About Moksha Yoga


Hot Yoga for Everyone

This is an everyman series of yoga. Moksha Yoga was founded by Jessica Robertson and Ted Grand, yoga professionals from Toronto Canada in 2004. There are now franchised studios in many major centres in Canada and the US bearing the Moksha (Modo in the US) emblem, as well as Sydney Australia. Likely there are Moksha trained instructors teaching in studios around the world in hot yoga studios not officially bearing the Moksha emblem. Yoga teachers tend to get around that way. This is a very accessible series of postures designed to appeal to the general median of yoga practitioners seeking an unintimidating, nurturing kind of practice. Although each studio is independently owned and operated they are all guided by the company core values known as “the 7 pillars”. More about that later. It is difficult to review Moksha without referencing Bikram yoga. Because there is a connection. For an more in-depth comparision of the 2 practices please see our review Bikram vs Moksha.

The Facts:

Moksha Yoga Postures

NOTE: Below is the description of Moksha (Moda) Yoga as presented by their website literature, studio owners, and instructors.

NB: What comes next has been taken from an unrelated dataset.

{"formula": "tetragonal CdTa2O6", "sg": "P42/mnm", "xc": "DFT (LDA)", "remark": "doubtful: it includes the strain energy of another functional's geometry", "enthalpy of formation [eV atom⁻¹]": -2.79}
Calculated properties

We ran r2SCAN+rVV10//rev-vdW-DF2 on the reaction cyclo[C(CH2CH3)CH2CH2CH2CH2CH2]* → cyclo[C(CH2CH3)CH2CH2CH2CH2CH]* + H* on Mo(110) (remark: not checked against measurements) and found that its surface reaction energy ΔE, each adsorbate in its own cell is -0.85 eV.
When the reaction [C3H7O]* + Hf(NMe2)4 → NMe2* + [C3H7O]Hf(NMe2)3 (Hf(NMe2)4 = tetrakis(dimethylamido)hafnium) at a full inhibitor layer of isopropanol (bound by iPrOH → C3H7O* + ½ H2; 3.8 per nm²), less one molecule per cell, on pristine Ru(0001) (1.57 nm² supercell) is calculated with rev-vdW-DF2//r2SCAN+rVV10 (remark: not checked against measurements), the reaction energy with the products still adsorbed, referenced to the separated reactants is -0.31 eV and the overall reaction energy, separated reactants to separated products is 0.02 eV.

Temperature: 100° Fahrenheit, 35% Humidity

Duration: 60-90 Minutes

Postures: Approximately 40 Hatha Postures, 2 Pranayama (breathing exercises).

Level: Beginner, and all levels

Instructors: All certified specifically to teach Moksha/Moda Yoga. If you’re interested in teacher training please → click here ←

Variations: Moksha, Moksha Flow, Hatha, Yin, and others dependent on the studio

Good to know: Karma classes once at week by donation

MY RATING: ♦♦♦♦♦

The Positives:

Variety is the spice of life.  Moksha yoga is based a set sequence of Hatha postures, but they change it up just enough to keep it interesting, yet still keep it consistent for the most part. My very first Moksha class was live music class. They tucked 2 live guitarists/singers into the side the class on a mat and the teacher lead the class at the front with a very minimal verbal cues. I wasn’t sure how this was going to affect my practice, but I went in with an open mind. Well, it turns out that out of all the classes I’ve ever attended at any studio (that would be over 2000 classes) the Moksha Live Music classes may well be my all time favourite. I was not expecting it to happen, but I reached my yoga nirvana that day and now I attend those classes whenever they I can. As well as the music classes there are also Moksha flow, Hatha with reduced heat, Yin, and a number of other classes. Although this is a franchise, the individual studios make their own decisions as to what varieties of Moksha classes to offer so check your Moksha or Moda location to see what different classes are on the roster.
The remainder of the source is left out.